Born 102 years ago today, it’s the birthday of science fiction and fantasy writer Ray Bradbury who was born in 1920 in Waukegan, Illinois.



As is well-chronicled and told by the author himself, he spent a lot of his childhood in the Waukegan library, where he fell in love with L. Frank Baum, Jules Verne, and H.G. Wells. One summer he went to see a local carnival act named Mr. Electrico, a man who sat in an electrical chair and knighted audience members with a sword while electricity flowed through his body. When he reached Bradbury, he put the sword on his head and shouted at him, “Live Forever!”

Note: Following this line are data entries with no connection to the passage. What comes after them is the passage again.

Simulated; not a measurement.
{"material": "amorphous Si₅₂B₄₈ oxide", "family": "silicate glasses and oxynitrides", "design": {"base": "Si", "second": "B", "second_percent": 48, "third": null, "third_percent": 0, "fourth": null, "fourth_percent": 0, "nitrogen": 0}, "nominal_atomic_percent": {"B": 17.39, "O": 63.77, "Si": 18.84}, "method": "The learned potential PET-MAD-S 1.6 cooled 6 melts of about 101 atoms (starting temperature 4300 to 4500 K) at 120 K/ps, with its pressure corrected to DFT's, to 45% of their starting temperature, and then to 300 K in a few ps. r²SCAN+rVV10 then relaxed each glass's atoms and volume at 0 K. Springs kept the hot anions from pairing. So fast a quench leaves more disorder than a real glass has, and the composition may really crystallise or unmix. VASP then calculated the cells in r²SCAN+rVV10 at one k-point, without spin. A cell counts as relaxed if no force is over 0.15 eV/Å. A learned potential proposes how the ions follow a strain or a field, and directions in which it slides are pinned. That can leave one cell's modulus a fifth too high. The moduli are Voigt's averages, an upper bound. Neighbours are counted within 1.32 times the cation's usual distance to its three nearest anions, and their means are over the cations. The mean bond length averages each kind of bond's median. The formation energy is from the elements' crystals and molecules, whose runs had their own cutoff and k-meshes, with no correction. The electrons' responses are plain r²SCAN's. The spectrum is of independent electrons on a finer mesh, with the empty bands raised by HSE06's shift. Tauc's line is fitted where α is 30,000 to 200,000 per cm, and no gap is given where it ends well below the cells' lowest transitions. The index is at 633 nm, from ε∞ in a finite field, with that spectrum's dispersion.", "check_against_measurements": {"summary": "Against measurements on dense films and bulk glasses of oxides and oxynitrides, this method's mean error, and its root-mean-square error in a change, were: density 1% low and 5% (45 cases); Young's modulus 18% low and 21% (29 cases); index 1% high and 3% (34 cases); dielectric constant κ 3% low and 37% (76 cases); Tauc gap 13% low and 23% (31 cases, and 1 with no value). Over amorphous materials of all sorts, they were 1% high and 2% for 50 bond lengths, and 1% high and 13% for 53 coordination numbers. No formation energy or thermal conductivity was compared.", "properties": {"density": {"bar": "met", "least_change_taken_as_resolved": "12%"}, "Young's modulus": {"bar": "missed, with an error in a change of 21% (23% among films), against a bar of 11% and 64% for predicting no change", "least_change_taken_as_resolved": "26%"}, "refractive index": {"bar": "missed, with an error in a change of 4.1% among films, against a bar of 3.5% and 19% for predicting no change", "least_change_taken_as_resolved": "7%"}, "dielectric constant κ": {"bar": "missed, with an error in a change of 37% (45% among films), against a bar of 15% and 90% for predicting no change", "least_change_taken_as_resolved": "57%"}, "Tauc gap": {"bar": "missed, with an error in a change of 23%, against a bar of 9% and 39% for predicting no change", "least_change_taken_as_resolved": "26%"}, "mean bond length": {"bar": "missed, with an error in a change of 2.7% among films, against a bar of 2% and 22% for predicting no change", "least_change_taken_as_resolved": "4%"}, "mean coordination number": {"bar": "missed, with an error in a change of 13% (15% among films), against a bar of 10% and 69% for predicting no change", "least_change_taken_as_resolved": "17%"}}}, "density_g_per_cm3": {"mean": 2.037, "standard_error": 0.045, "cells": 6}, "youngs_modulus_gpa": {"mean": 37.415, "standard_error": 3.311, "cells": 6}, "refractive_index": {"mean": 1.464, "standard_error": 0.013, "cells": 4}, "static_dielectric_constant": {"mean": 3.611, "standard_error": 0.143, "cells": 4}, "tauc_gap_ev": {"mean": 8.289, "standard_error": 0.161, "cells": 4}, "mean_coordination": {"mean": 3.509, "standard_error": 0.005, "cells": 6}, "mean_bond_length_angstrom": {"mean": 1.517, "standard_error": 0.001, "cells": 6}, "formation_energy_ev_per_atom": {"mean": -2.76, "standard_error": 0.005, "cells": 6}, "reuss_lower_bound_on_youngs_modulus_gpa": 26.567, "neighbours": {"B": {"O": {"number": 2.981, "median_distance_angstrom": 1.367}}, "O": {"B": {"number": 0.817, "median_distance_angstrom": 1.367}, "Si": {"number": 1.178, "median_distance_angstrom": 1.621}}, "Si": {"O": {"number": 4.0, "median_distance_angstrom": 1.621}}}, "spectrum": {"note": "Near and below the gap it includes the defect states that so fast a quench leaves.", "photon_energy_ev": [7.3, 7.8, 8.3, 8.8, 9.3, 9.8, 10.3, 10.8, 11.3], "epsilon_2": [0.0, 0.005, 0.049, 0.149, 0.565, 1.172, 1.598, 1.66, 1.757]}, "notes_on_the_results": {"remarks": ["HSE06's highest filled and lowest empty levels at Γ, which may be a defect's, lie 6.94, 7.44, 7.48, 7.39 eV apart in the cells. It puts the six levels on each side of the gap 1.15 eV further apart, on average, than r²SCAN does.", "Tauc's line is fitted to the cells' mean r²SCAN spectrum of independent electrons, raised by that much, where α is 30,000 to 200,000 cm⁻¹. α first reaches 10,000 cm⁻¹ at 8.30 eV and 100,000 cm⁻¹ at 9.15 eV.", "The cells' own indices are 1.479, 1.455, 1.490, 1.430, and those cells' mean density is 2.069 g/cm³."]}, "run_times": ["melt and quench on the learned potential PET-MAD-S 1.6, 6 runs (97 to 102 atoms): 4,270 to 4,907 s each on 4 vCPUs (AMD EPYC).", "r²SCAN+rVV10 relaxation in VASP, 6 runs (97 to 102 atoms): 249 to 910 s each on 16 vCPUs (AMD EPYC, Intel Xeon).", "r²SCAN response to a field in VASP, 4 runs (97 to 102 atoms): 766 to 1,856 s each on 16 vCPUs (AMD EPYC, Intel Xeon).", "r²SCAN response to a field in VASP (again, by damped steps, as the Born charges had missed their sum rule), 2 runs (102 atoms): 1,504 to 1,667 s each on 16 vCPUs (AMD EPYC).", "r²SCAN+rVV10 force constants in VASP, 4 runs (97 to 102 atoms): 583 to 870 s each on 16 vCPUs (AMD EPYC).", "r²SCAN+rVV10 elastic constants in VASP, 6 runs (97 to 102 atoms): 715 to 1,002 s each on 16 vCPUs (AMD EPYC, Intel Xeon).", "HSE06 levels in VASP, 4 runs (97 to 102 atoms): 106 to 145 s each on 16 vCPUs (AMD EPYC, Intel Xeon).", "r²SCAN optical spectrum in VASP, 4 runs (97 to 102 atoms): 381 to 402 s each on 16 vCPUs (AMD EPYC, Intel Xeon)."]}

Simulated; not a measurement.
{"formula": "Cd2SnSiP4", "space_group": "I-4", "property": "lattice thermal conductivity", "of": {"temperature_K": 600}, "method": {"name": "the phonons' Boltzmann equation with three-phonon, four-phonon and isotope scattering, and wave-like tunnelling between branches, on forces from r²SCAN", "program": "The DFT code, phono3py 4.13 and FourPhonon 1.3, with our own scripts for the force constants", "known_error": "In our test of r²SCAN near 300 K on 44 crystals that are bonded in three dimensions, it lay typically 13% above single crystals' measured values and 50% above polycrystals', and one in ten was off by a factor of 2."}, "notes": ["Sn and Si are ordered here on sites with like surroundings, over which a real sample may mix them at random. The conductivity is the ordered model's. Scattering by disorder is left out, so the disordered alloy's may be several times lower, above all where it mixes unlike masses.", "The conductivity is a mean over directions, for the perfect lattice as it is at 0 K, whether or not that survives to this temperature.", "The force constants were fitted to the forces in 178 randomly displaced supercells, with Born charges found by perturbation theory with r²SCAN.", "The strongest bonds set the cubic forces' share, which says little of a loosely held atom.", "The carriers' medians are weighted by the heat that each mode carries, and that of the free path needn't be the product of the other two. These medians follow whichever modes still carry the heat, so more scattering can raise them.", "Branches are counted from the lowest at each wavevector.", "The phonons' mesh has 1,210 wavevectors, and a listed mode's share of the heat is that of all its equivalent wavevectors together. The modes nearest Γ also stand for the longer waves that the mesh misses, so their shares, and those of the lowest frequencies, depend on the mesh. The four-phonon rates are sampled at random, so the lifetime and share of a mode that is scattered mostly that way can be far off.", "Tunnelling between branches is in the conductivity, and is left out of the shares of the heat and of the medians.", "The grains' walls are taken to scatter every phonon. The values by axis within one grain have the bulk crystal's tunnelling.", "An element's sites are numbered in the order in which the structure lists them.", "Wavevectors q are in the reciprocal axes of the conventional cell.", "The values leave out spin–orbit coupling.", "The remaining notes are on the crystal's structure and ground state.", "The gap in r²SCAN is typically 20 to 30% too narrow, by our tests."], "values": {"conductivity_W_per_m_K": 5.2, "conductivity_by_axis_W_per_m_K": {"a": 5.4, "b": 5.4, "c": 4.8}, "isotopically_pure_conductivity_W_per_m_K": 5.3, "conductivity_in_100_nm_grains_W_per_m_K": 2.2, "conductivity_by_axis_within_one_100_nm_grain_W_per_m_K": {"a": 2.3, "b": 2.3, "c": 2.0}, "frequency_below_which_heat_is_carried_in_100_nm_grains_cm-1": {"50%": 47, "90%": 97}, "percent_of_heat_by_the_lowest_three_branches_in_100_nm_grains": 77, "lattice_thermal_diffusivity_mm2_per_s": 3.0, "isochoric_heat_capacity_MJ_per_m3_K": 1.72, "heat_carriers": {"median_free_path_nm": 170, "median_speed_km_per_s": 2.6, "median_lifetime_ps": 54, "percent_of_heat_capacity_that_carries_half_the_heat": 0.32}, "frequency_below_which_heat_is_carried_cm-1": {"50%": 34, "90%": 65}, "percent_of_heat_by_frequency_cm-1": {"0 to 20": 17, "20 to 30": 25, "30 to 40": 19, "40 to 50": 16, "50 to 60": 12, "60 to 70": 2, "70 to 80": 3, "80 to 90": 1, "over 90": 5}, "percent_of_heat_by_branch": {"1": 35, "2": 29, "3": 25, "4": 1, "5": 3, "6": 2, "7 to 24": 5}, "modes_that_carry_the_most_heat": [{"branch": 3, "at": "q = (1/11, 0, 0)", "equivalent_wavevectors": 4, "frequency_cm-1": 26, "speed_km_per_s": 4.8, "lifetime_ps": 150, "percent_of_heat": 8.5}, {"branch": 2, "at": "q = (1/11, 0, 0)", "equivalent_wavevectors": 4, "frequency_cm-1": 17, "speed_km_per_s": 3.1, "lifetime_ps": 190, "percent_of_heat": 4.6}, {"branch": 1, "at": "q = (1/11, 0, 1/5)", "equivalent_wavevectors": 8, "frequency_cm-1": 18, "speed_km_per_s": 2.2, "lifetime_ps": 200, "percent_of_heat": 4.3}, {"branch": 3, "at": "q = (1/11, 0, 1/5)", "equivalent_wavevectors": 8, "frequency_cm-1": 41, "speed_km_per_s": 4.8, "lifetime_ps": 39, "percent_of_heat": 4.1}, {"branch": 3, "at": "q = (0, 0, 1/5)", "equivalent_wavevectors": 2, "frequency_cm-1": 28, "speed_km_per_s": 4.5, "lifetime_ps": 110, "percent_of_heat": 3.4}, {"branch": 3, "at": "q = (1/11, 1/11, 0)", "equivalent_wavevectors": 4, "frequency_cm-1": 38, "speed_km_per_s": 4.9, "lifetime_ps": 60, "percent_of_heat": 3.2}, {"branch": 2, "at": "q = (1/11, 0, 1/5)", "equivalent_wavevectors": 8, "frequency_cm-1": 26, "speed_km_per_s": 3.1, "lifetime_ps": 72, "percent_of_heat": 3.1}, {"branch": 1, "at": "q = (1/11, 0, 0)", "equivalent_wavevectors": 4, "frequency_cm-1": 15, "speed_km_per_s": 3.0, "lifetime_ps": 140, "percent_of_heat": 3.1}], "heat_capacity_weighted_anharmonic_linewidth_percent_of_frequency": 2.3, "cubic_forces_at_classical_thermal_displacements_percent_of_harmonic": 24, "four_phonon_percent_of_heat_carrying_phonons_scattering": 21, "tunnelling_percent_of_conductivity": 2}, "structure": {"cell": {"a": 5.81, "c": 11.054}, "sites": [["Cd", "2a", 0, 0, 0], ["Cd", "2c", 0, 0.5, 0.25], ["Sn", "2b", 0, 0, 0.5], ["Si", "2d", 0, 0.5, 0.75], ["P", "8g", 0.2231, 0.2709, 0.6338]], "relaxed_in": "r²SCAN", "starting_structure": "a calculated one, made by putting other elements into a structure from the Materials Project or the Crystallography Open Database and relaxing it with the learned potential PET-OMat"}, "ground_state": {"method": "r²SCAN", "program": "dft", "energy_above_hull_meV_per_atom": 4, "magnetic_order": "none"}, "notes_on_the_results": {"notes": ["The conductivity would be 30% higher without four-phonon scattering, and unchanged in the relaxation-time approximation.", "Our own correction for the longest sound waves, which phono3py's mesh samples poorly, gives 18% of the conductivity.", "Tunnelling isn't calculated again for the mean values without four-phonon scattering, with one isotope of each element and in grains, but is held at 0.10 W/(m K).", "By the fitted force constants, the lowest optical mode at Γ is 64 cm⁻¹, moving the atoms mostly perpendicular to c, with 78% of its kinetic energy on Cd (48% on Cd2 and 30% on Cd1) and 14% on P; and the lowest mode of the waves that double the cell, at q = (1/2, 1/2, 0), is 53 cm⁻¹, moving the atoms mostly perpendicular to c, with 68% of its kinetic energy on Cd (54% on Cd1 and 15% on Cd2), 17% on Sn and 15% on P.", "A separate calculation of its harmonic spectrum, by frozen waves, found no imaginary mode at its own wavevectors."]}, "run_times": {"this_property": ["Drawing of randomly displaced supercells: 2 s on 4 vCPUs (AMD EPYC).", "r²SCAN single point, 100 runs: from 6 s (32 atoms, 12 k-points) to 19 s (40 atoms, 9 k-points) on 16 vCPUs, summing to 18 min.", "r²SCAN single point, 82 runs: from 10 s (24 atoms, 9 k-points) to 24 s (32 atoms, 9 k-points) on 4 vCPUs (AMD EPYC), summing to 22 min.", "r²SCAN DFPT permittivity and Born charges with their ground state (8 atoms, 75 k-points, 7×7×7 k-mesh for the density and further k-points of its own for the field's response): 35 s on 16 vCPUs (AMD EPYC).", "phono3py and FourPhonon, phonon Boltzmann transport with three-phonon scattering and randomly sampled four-phonon processes, after a fit of force constants to given forces (8 atoms, 1,210 three-phonon q-points): 3.0 min on 16 vCPUs (Intel Xeon).", "Together these used 7.2 vCPU-hours."]}}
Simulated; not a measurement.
{"formula": "Sr2YNpO6", "space_group": "P2_1/c", "property": "effective masses", "method": {"name": "r²SCAN without spin–orbit coupling or phonons, as the bare bands' conductivity masses, averaged over each edge's carriers at 300 K", "program": "The DFT code and BoltzTraP2 26.3.1"}, "notes": ["A carrier's mass is the harmonic mean over directions.", "The distance to the next band is the least at one k-point, among the states within 0.1 eV of the edge.", "The moments are held in their order, which a real crystal may have lost at 300 K. Another order, even of nearly the same energy, can halve or double a heavy mass.", "Values are capped at 50 mₑ. A heavier mass is only rough, and the interpolation's noise can make it far too light.", "In reality an actinide's 5f bands are much changed by spin–orbit coupling and by correlation, which are left out, so the figures for any edge that is made of them are only a rough guide.", "The remaining notes are on the crystal's structure and ground state.", "A partly filled 5f shell has several states in r²SCAN, and a calculation can end in one that is up to 0.1 eV per atom above the lowest, with another gap and another ranking of the magnetic orders.", "The ground state's moments on neptunium are the spins alone, without the orbital moments that spin–orbit coupling brings. The real moments on neptunium, and their order, may be quite different, or they may vanish.", "r²SCAN puts the filled 5f levels of neptunium too high and the empty ones too low, so the real gap may be much wider than r²SCAN's, as it was by 1.5 to 2 eV in our tests of three dioxides.", "With spin–orbit coupling a gap in r²SCAN is usually too narrow, so it needn't be nearer the real one than the gap without.", "r²SCAN can choose the wrong magnetic order, or give one to a crystal that really has none."], "caution": "Some of these results are doubtful; see the notes after them.", "structure": {"cell": {"a": 5.95, "b": 6.056, "c": 10.318, "beta": 124.94}, "sites": [["Sr", "4e", 0.2592, 0.044, 0.7493], ["Y", "2a", 0, 0, 0], ["Np", "2d", 0.5, 0, 0.5], ["O", "4e", 0.1572, 0.0371, 0.2567], ["O", "4e", 0.258, 0.6954, 0.0486], ["O", "4e", 0.3571, 0.2114, 0.0544]], "relaxed_in": "r²SCAN", "starting_structure": "a calculated one from the Alexandria database"}, "values": {"electron_mass_mₑ": 36, "electron_masses_by_direction_mₑ": {"along b": 24, "at 2° from c": 27, "at 2° from the normal to the bc plane": "over 50"}, "electron_density_of_states_mass_mₑ": 14, "effective_density_of_conduction_states_at_300_K_per_cm3": 1.3e+21, "distance_to_the_next_conduction_band_of_its_spin_eV": 0.0, "hole_mass_mₑ": 11, "hole_masses_by_direction_mₑ": {"along c": 6.8, "along b": 8.4, "normal to the bc plane": "over 50"}, "hole_density_of_states_mass_mₑ": 8.1, "effective_density_of_valence_states_at_300_K_per_cm3": 5.8e+20, "distance_to_the_next_valence_band_of_its_spin_eV": 0.0}, "ground_state": {"method": "r²SCAN", "program": "dft", "energy_above_hull_meV_per_atom": 0, "magnetic_order": "antiferromagnetic", "kind_of_order_is_decided_in_this_method": false}, "notes_on_the_results": {"notes": ["Electrons: 23.9 mₑ along b, 26.7 at 2° from c and 250 at 2° from the normal to the bc plane, with a harmonic mean of 36.0. Their density-of-states mass, with all bands and valleys, is 13.7 mₑ. At the edge's own wavevector, the next band of its spin lies 0.06 eV higher. Among the states within 0.1 eV of the edge, that vertical distance falls to zero.", "Holes: 6.76 mₑ along c, 8.40 along b and over 1200 normal to the bc plane, with a harmonic mean of 11.2. Their density-of-states mass, with all bands and valleys, is 8.09 mₑ. At the edge's own wavevector, the next band of its spin lies 0.13 eV lower. Among the states within 0.1 eV of the edge, that vertical distance falls to zero.", "The gap of these bands, 1.10 eV, is well under HSE06's, 3.12, so their edges may be other states than the real ones, or have other shapes.", "The magnetic cell is twice as large as the crystal's primitive cell. That folds the bands, so the next band can be the same one, brought from another wavevector.", "The remaining notes are on the crystal's structure and ground state.", "The magnetic order is undecided, since the lowest states are too close to rank with confidence.", "The gap depends on the order: in r²SCAN and on the same k-points, another state, with a net moment of 2.0 μB per formula unit, has a gap that is 0.10 eV narrower.", "The ground state's band edges weren't searched for again with spin–orbit coupling, so its gap with that may be too wide."], "on_the_method": {"known_error": "We have no test on magnets or on bands as narrow as its electrons' and holes', whose masses depend strongly on the functional, and whose real carriers often hop as small polarons."}}, "run_times": {"this_property": ["r²SCAN single point with band energies, 5 runs (40 atoms, 72 k-points, spin-polarised): from 48 s (bands at 5 k-points) to 12 min (bands at 320 k-points) on 16 vCPUs, summing to 27 min.", "BoltzTraP2, band interpolation and Boltzmann transport (40 atoms, 20 bands, 122 irreducible k-points): 5 s on 4 vCPUs (AMD EPYC).", "Together these used 7.3 vCPU-hours."]}}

Bradbury couldn’t get that out of his head, and the next day he made his father drive him to the carnival again, even though his uncle had just died and he was supposed to be at the wake. Mr. Electrico introduced the boy to all the carnival performers and then sat with him on a sand dune and told Bradbury that the boy was the reincarnation of Mr. Electrico’s best friend, a man who had died in his arms during World War I. Ray Bradbury said that Mr. Electrico “gave me a future and in doing so, gave me a past.” The next day his family moved cross-country, and as soon as they got to their new house, Ray Bradbury got out a piece of butcher paper and started to write. That was 1932, when Bradbury was 12 years old, and he said that he wrote every single day of his life from then on.



I didn’t discover Bradbury’s work until third grade when I first read The Martian Chronicles, but from that first book of his I was hooked. He is also known for Fahrenheit 451 (1953), Dandelion Wine (1957), Something Wicked This Way Comes, (1962), and more short story collections than I can remember. I was lucky enough to meet him on several occasions and on each occasion, even when I got to introduce him to my wife in 1986 and to my son in 2010, I always returned to that awestruck third grader who held him in such high esteem that it made it difficult to talk.



This past weekend, Waukegan held its annual festival to celebrate the author’s life and work, much of it based on his memories of a happy childhood in small town America.

Ray died in 2012 but his writing, as they say, will live on forever.